In the manuscript I am currently working on there are some References (interestingly not all) cited wrongly.
e.g. a Paper by Knill and Saunders that should be cited "(Knill and Saunders, 2004)" is cited erroneous (David C. Knill & Jeffrey A. Saunders, 2003) - i.e. it includes the first names.

More details:
- Of course I checked the database within firefox. There is no error with that Reference - its exactly the same as all the others, i.e. usually two-field authors with clear distinction between firstname and surname
- within the same document, (some) other references are correct, e.g. (Alais & Burr, 2004). Others aren't. Approximately 50% are cited correct, the other 50% aren't.
- when I open a new document and put in new references, the same references/all references are correct although I use the same citation style and database.
- when I copy and paste the old text into a new document, it doesn't work

Any ideas?
Thanks,
Sascha
  • Could be something going on with disambiguation.
    E.g. if you cite an author with last name Knill with another article, Zotero will disambiguate. The happens if you cite the same author, but the first names in the database entries are not _exactly_ the same.
  • Congrats! You got it!

    I can't believe that I spend hours to find out the reason for this "weird" behavior. In the end it sounds quite logic. Though it means that I have some work to do: since I usually import my references from different websites, the name format is very often very different.

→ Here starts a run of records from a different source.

Approximate values: calculated results with some random noise added.

Modelling K diffusing interstitially in 4H-SiC (1+ charge state) (remark: r2SCAN's barrier changed by -0.42 eV from the smaller supercell to the larger, so it may not be converged in the cell's size; At the highest saddle the closed shell isn't the lowest electronic state) with approximate hybrid DFT (HSE06), one finds that the migration energy barrier Em parallel to the (0 0 1) plane is about 2.14 eV.
The approximate DFT (r2SCAN) value of the vacancy–solute binding energy (positive values indicate attraction) for the Au–vacancy pair moving on the Ir sublattice in fcc Ir is 0.36 eV.
Our approximate r²SCAN+rVV10 with HSE06 band edges estimate of the p-type SBH for monoclinic TaSb2(10-1)/trigonal ZrS2(0001) (remark: this method failed a lab check: a barrier's change between two metals on one substrate) is about 0.92 eV.
Approximate hybrid DFT (HSE06) | the C_O-C_O complex in ordered Hf0.5Zr0.5O2 (Pc, #7, chemically ordered alloy) (remark: a level of C_O–C_O may be missing) | (-2/-4) thermodynamic transition level below the conduction band edge | about 0.86 eV
Note that the approximate hybrid DFT (HSE06) pair binding energy for neutral defects (energy cost of separating the pair) for the H_i-O_i complex in beta-Si3N4 (P6_3/m, #176) is about 2.77 eV.
Applied to the H_i-H_i complex in ZnTe (F-43m, #216), approximate hybrid DFT (HSE06) gives the pair binding energy for neutral defects (energy cost of separating the pair) as about 4.1 eV.
Question: For Mg on In's site next to Si on In's site in bixbyite In2O3 (Ia-3), what is the pair binding energy for Mg_In′ + Si_In^• -> (Mg_In–Si_In)^× (energy cost of separating the pair) in approximate hybrid DFT (HSE06)? Answer: about 0.62 eV.
Approximate DFT (r2SCAN) puts the energy at the In site in bulk In0.5Al0.5As relative to the main interface site for an interfacial Sn impurity occupying the Al, Ga or In site in the In0.5Al0.5As-on-In0.5Ga0.5As(001) heterostructure (1.44 x 10^14 cm^-2) at 0.1 eV.
Note that the approximate DFT (r2SCAN) mean segregation energy ΔE_seg per point defect for a (10-13) grain boundary in Ru with C in hole 1 and O for its tight atom is about -1.3 eV.
Note that the approximate DFT (r2SCAN) lowest energy found relative to the nearest-neighbour configuration for defects 4.44 Å apart in charge state +2 for Cl on S's site next to Cl on S's site in 2H-MoS2 (P63/mmc) (remark: Cl_S–Cl_S(+2) has its parts in two layers) is about 0.3 eV.
Note that the approximate hybrid DFT (HSE06) (+2/0) thermodynamic transition level above the valence band edge for the Ge_La-Ge_La complex in hexagonal La2O3 (P-3m1, #164) is about 3.5 eV.
This section concerns SbI3 on phosphorene, whose conduction band offset of SbI3 with respect to phosphorene in approximate r²SCAN+rVV10 with HSE06 band edges is about -0.08 eV.
Here the (+2/+1) thermodynamic transition level above the valence band edge for the Sn_Ga-V_In complex in InGaZnO4 (P2/m, #10, chemically ordered alloy) (remark: Sn_Ga–v_In(+2) can rearrange into a lower defect; the host may rearrange around Sn_Ga–v_In(+2); a lower state of Sn_Ga–v_In(+2) may be missing; the host may rearrange around Sn_Ga–v_In(+1); Sn_Ga–v_In can rearrange into a lower defect) is given by approximate DFT (r2SCAN) as -0.44 eV.
The table lists the approximate DFT (r2SCAN) energy with respect to the principal interfacial site when replacing Ga in the eighth atomic plane of GaAs for Sc in place of Al or Ga at the interface of AlAs on GaAs(001) (1.56×10¹⁴ per cm²) as about 0.1 eV.

Throughout this document, values are a machine-learned model's estimates of what the named functional would produce, not calculations or measurements. Some random noise has been added.

ML-estimated HSE06 | a dopant-vacancy complex of composition C3V in germanium with the Pd_i defect attached (remark: all defects neutral) | binding energy of the added interstitial | 2.7 eV
If ML-estimated r2SCAN+rVV10 is used for the NiAl(110)/CoSi2(110) (fluorite structure) interface with a sheet density of 5.9e14 Cl atoms per cm² (remark: this method has passed no lab check, and failed one on pairs that react), the resulting relaxed separation work is 0.4 J/m2.
In the case of the Ge-on-Ga substitution and the Hf_Ga substitutional defect in adjacent positions in the Ga2O3 lattice, the neutral-pair binding energy (positive when the pair is more stable than its separate neutral parts) from ML-estimated HSE06 is 0.3 eV.
For one Mn atom in an interstitial position and an empty P lattice site in adjacent positions in the InP lattice, we find the ML-estimated HSE06 defect-pair binding energy (all species neutral, positive for attraction) to be 2.2 eV.
Next is a defect pair in InP with a single W interstitial next to Sb on the In sublattice, where ML-estimated HSE06 puts the binding energy (energy released when two neutral defects form a neutral pair) at 0.9 eV.
Q: What is the ML-estimated r2SCAN+rVV10 relaxed adhesion energy (work per area to split the interface, minimized over which surface keeps the impurity) for the TiN(001)/BaO-ended cubic perovskite-type BaTiO3(001) interface with C impurities at 1.3e15 cm⁻² (remark: this method failed a lab check: a work of adhesion's change between two substrates)? A: about 0.4 J/m².
Here the dopant segregation energy (best interface site relative to the semiconductor interior, negative if the interface is preferred) for a substitutional P atom at the interface of Tl on Ge(111) (remark: an idealized interface) is given by ML-estimated r2SCAN as -1.0 eV.
The short answer is that the ML-estimated r2SCAN+rVV10 work of separation (relaxed, with the impurity staying on whichever surface gives the lower energy) for Si-ended X1 oxyorthosilicate-type La2SiO5(010) coated with Ru(0001), with 2/3 ML of C at the boundary (remark: this method failed a lab check: a work of adhesion's change between two substrates) is about 1.0 J/m2.
Modelling ScRu on Si(001) with an extra Fe atom between lattice sites at the interface (remark: an idealized interface) with ML-estimated r2SCAN, one finds that the segregation energy per atom (most stable interface position minus a position inside the semiconductor) is -2.82 eV.
Question: For Te at a site normally held by Si at the boundary between Si(110) and a film of CaSi (CrB type) (remark: an idealized interface), what is the energy of segregation (dopant at the optimal interface site minus dopant in the semiconductor) in ML-estimated r2SCAN? Answer: -1.6 eV.
In this work, the segregation energy (best interface site versus semiconductor bulk, negative values favour pile-up) for the Nb/Ge(001) heterointerface hosting S on the Ge sublattice (remark: an idealized interface) at the ML-estimated r2SCAN level is -3.7 eV.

    Thanks for the quick help!

    Sascha.
  • yep, I know it's annoying - but there is no way Zotero can change that -
    there might be cases, e.g., in which Steven Smith and Steven J Smith are actually different authors and obviously a computer program can't know that.
  • adamsmith,
    Could be something going on with disambiguation.
    E.g. if you cite an author with last name Knill with another article, Zotero will disambiguate. The happens if you cite the same author, but the first names in the database entries are not _exactly_ the same.
    That is the most concise and clear explanation of this common quandary that I have seen anywhere.
  • thanks! As I'm not capable of doing any coding beyond simple csl hacks I'm trying to do my best to be useful this way.